Problem requirements — The data below holds a line containing "dissociative electron attachment" and a line containing "Co9B2Ge4 in #121"; please quote exactly those two lines and every line between them, and nothing else.

Source records
/---

Simulation summary

With DFT-PBEsol, we obtain for ordered TiPtGe$_{0.5}$Sn$_{0.5}$ (R3m) (remark: without LO-TO splitting) a maximum zone-center phonon frequency (no LO-TO splitting) of 291 cm-1.

With DFT-PBEsol, we obtain for ScZn$_{3}$InO$_{6}$ (R3m) (remark: without LO-TO splitting) a maximum zone-center phonon frequency (no LO-TO splitting) of 727 cm-1.

Calculations on BaNi$_{2}$P$_{2}$ (I4/mmm) (at 4.5 GPa) with optPBE-vdW (remark: without LO-TO splitting) yield a maximum zone-center phonon frequency (no LO-TO splitting) of 334 cm-1.

With MACE-MPA-0 (machine-learned potential), we obtain for β1-trinickel silicide (+2.25% shear strain between [110] and [001]) (remark: without LO-TO splitting) a maximum zone-center phonon frequency (no LO-TO splitting) of 304 cm-1.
First-principles data

Within PBEsol, Ta₂WV₂C₅ in R-3m, No. 166 is found to have a near-Fermi-level density of states (DOS, window half-width ≈ 0.2 eV) of 0.501 states/eV per atom. Within PBE, VK₃O₄ in I-42m, No. 121 (P = 4 GPa) is found to have a lattice parameter a of 5.501 Å, a lattice parameter c of 10.04 Å, a mass density of 2.538 g/cm^3 and a mean distance to the closest neighbouring atom of 2.043 Å. Experiment gives VK3O4 (I-42m) at ambient pressure a = 5.93, c = 8.11 Å (diffraction). Within PBE+D3(BJ), ordered AlTe₀.₃₇₅Se₀.₃₇₅S₀.₂₅ in P3m1, No. 156 is found to have an effective mass of electrons of 0.53 mₑ. MoVTaO₈ in Cm, No. 8 was studied in r²SCAN, where its directional harmonic mean hole mass ⟨1/m_h*⟩⁻¹ equals 2.246 mₑ. Within PBEsol, GaTlPAs in Pmm2, No. 25 ((001) plane strained biaxially by -1.5%) is found to have a lowest q = 0 optical phonon frequency ν_opt (minus sign if imaginary) of 45.48 1/cm. ordered W₀.₅Mo₀.₅ in Cmmm, No. 65 (+1.6% [001] uniaxial strain) was studied in AM05 (remark: without LO-TO splitting), where its highest-frequency Γ mode without LO–TO splitting equals 248 1/cm. Within r2SCAN+rVV10, Sc₄BN₅ in C2/m, No. 12 is found to have an effective mass of electrons of 0.31 mₑ. Within PBE, Ti₂SnBaO₆ in Amm2, No. 38 (remark: doubtful) is found to have a directional harmonic mean hole mass ⟨1/m_h*⟩⁻¹ of 1.221 mₑ. Within PBE, ordered Zr₀.₂₅Ti₀.₇₅Si in Pmm2, No. 25 (P = 10 GPa) is found to have a mean atomic volume of 14 A^3/atom. Within PBE, ScN in P6₃/mmc, No. 194 is found to have a calculated band gap of 0.4 eV. When ScN (Fm-3m) is measured, the band gap is 0.9 eV. ScCsF₄ in I-4m2, No. 119 was studied in RPBE (remark: doubtful: it relaxed to a cell whose proportions differ from the given one's by over 8%), where its mean atomic volume equals 25 A^3/atom. MnCo₃ in Pm-3m, No. 221 was studied in MEAM (force field), where its mean atomic volume equals 11 A^3/atom.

First-principles data

At the PBEsol level, cubic Eu2PtAu (Fm-3m) (+2.4% isotropic strain within the (001) plane) shows a magnetic moment per atom of 3.5 Bohr magnetons per atom.

According to PBEsol, trigonal RhCo2 (P-3m1) has a magnetic moment per atom of 1.1 Bohr magnetons per atom.

At the PBEsol level, hexagonal CoMnP (P-62m) shows a magnetic moment per atom of 1.0 Bohr magnetons per atom. Experiment gives CoMnP (Pnma) a net moment of 1.01 μB/atom (from the magnetisation).

At the PBE+U level, Y3CoO6 (Cmc21) shows a magnetic moment per atom of 0.4 Bohr magnetons per atom.

At the PBEsol level, TiVO4 (I41md) (+1.5% biaxial strain in the (001) plane) shows a magnetic moment per atom of 0.2 Bohr magnetons per atom.

At the PBEsol level, cubic TiCo2Bi (Fm-3m) shows a magnetic moment per atom of 0.4 Bohr magnetons per atom.

According to PBEsol, orthorhombic YVO3 (Imma) (uniaxially strained by +1% along [010]) has a magnetic moment per atom of 0.4 Bohr magnetons per atom.

At the PBEsol level, cubic Fe5ZnO8 (F-43m) (remark: not the ground state) shows a magnetic moment per atom of 0.6 Bohr magnetons per atom. In experiments on Zn0.5Fe2.5O4 (alloy, spinel, Fd-3m), the saturation moment per atom is 0.829 μB.

At the r2SCAN level, B2 VFe (remark: doubtful) shows a magnetic moment per atom of 0.4 Bohr magnetons per atom. When VFe (Pm-3m) is measured, the saturation moment per atom is 0.41 μB (saturation magnetisation).

At the r2SCAN level, Ca2CoVO6 (Cm) shows a magnetic moment per atom of 0.0 Bohr magnetons per atom.

At the PBE level, trigonal FeCo3Pt2 (P3m1) shows a magnetic moment per atom of 1.4 Bohr magnetons per atom.

According to WC, Nb2VN3 (Immm) (at 4.5 GPa) has a magnetic moment per atom of 0.1 Bohr magnetons per atom.

According to PBE+U, trigonal RbK2V3O8 (P-3m1) has a magnetic moment per atom of 0.0 Bohr magnetons per atom.

At the PBE level, TiCoPtAl (Pmmm) shows a magnetic moment per atom of 0.2 Bohr magnetons per atom.

According to TPSS, FeNiB (Ima2) has a magnetic moment per atom of 0.8 Bohr magnetons per atom.

At the PBE+U level, cubic Li16EuAl12 (I-43m) shows a magnetic moment per atom of 0.2 Bohr magnetons per atom.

{"compound": "CuAl2", "space_group": "I4/mcm", "system": "Ti-F pair (Ti on Al's site and interstitial F), θ phase structure, 96-site supercell, 1.90 Å apart, sharing no host neighbours, F beside 1 Al", "method": "PBEsol on rescaled r2SCAN geometries", "remark": "not checked against measurements; the interaction reaches far, so further shells and periodic images may matter", "binding energy Eb (positive values indicate an attractive interaction) [eV]": -0.330}
{"compound": "amorphous SiC:H with a hydrogen content of 42 at.% (simulation cell Si40C44H60)", "system": "reaction Si-CH3 + H2O → Si-OH + CH4 of one molecule with one Si-CH3 bond, for one 1.85 Å bond chosen for a low-energy transition state, attacked Si bonded to 4 C, leaving C bonded to 3 H and 1 Si at 105°, 111° and 116° to that bond", "method": "r2SCAN+rVV10", "remark": "this method missed its lab check on reaction energies; the glass is a bond-switching model", "ΔE_rxn (vs. free molecule + empty glass, by-product removed to the gas phase, negative = favourable) [eV]": -1.37}
{"compound": "junction of face-centered cubic copper (111) with OsSi(110) in the CsCl structure", "system": "ordered bottom → top, 18:8 lateral supercell, strained ≤1.5%, close-packed directions in parallel", "method": "r²SCAN", "remark": "this method missed its lab check; an idealized interface", "adhesion work of OsSi atop Cu [J m-2]": 2.69}
{"compound": "gas-phase dissociative electron attachment e⁻ + SiCl2(NHtBu) → SiCl2 + NHtBu⁻", "method": "B2GP-PLYP-D3(BJ)//ωB97X-D3(BJ)", "remark": "not checked against measurements", "thermodynamic threshold energy at 0 K [eV]": 1.90}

Y2CrMoCSi2 in #8 | hybrid DFT (HSE06) | formation energy -0.51 eV/atom
Cd6Se5S in #189 | DFT (PBEsol) | formation energy -0.44 eV/atom
Co9B2Ge4 in #121 | DFT (r2SCAN) | formation energy -0.15 eV/atom
MgHg2ZnSe4 in #40 | MACE-MPA-0 (machine-learned potential) | formation energy -0.58 eV/atom
Ir2PtNi in #119 | hybrid DFT (HSE06) (remark: doubtful: it includes the strain energy of another functional's geometry) | formation energy 0.06 eV/atom
Mg2SiGeP2As2 in #5, C2-ordered, unlike-pair fraction 50% | DFT (PBEsol) | formation energy -0.30 eV/atom
Co3Fe2Pt in #156 | optB88-vdW (remark: doubtful: it includes the strain energy of another functional's geometry) | formation energy 0.06 eV/atom
Rh5Ni3 in #65 | DFT (PBEsol) | formation energy 0.06 eV/atom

\---

Answer space —
{"compound": "gas-phase dissociative electron attachment e⁻ + SiCl2(NHtBu) → SiCl2 + NHtBu⁻", "method": "B2GP-PLYP-D3(BJ)//ωB97X-D3(BJ)", "remark": "not checked against measurements", "thermodynamic threshold energy at 0 K [eV]": 1.90}

Y2CrMoCSi2 in #8 | hybrid DFT (HSE06) | formation energy -0.51 eV/atom
Cd6Se5S in #189 | DFT (PBEsol) | formation energy -0.44 eV/atom
Co9B2Ge4 in #121 | DFT (r2SCAN) | formation energy -0.15 eV/atom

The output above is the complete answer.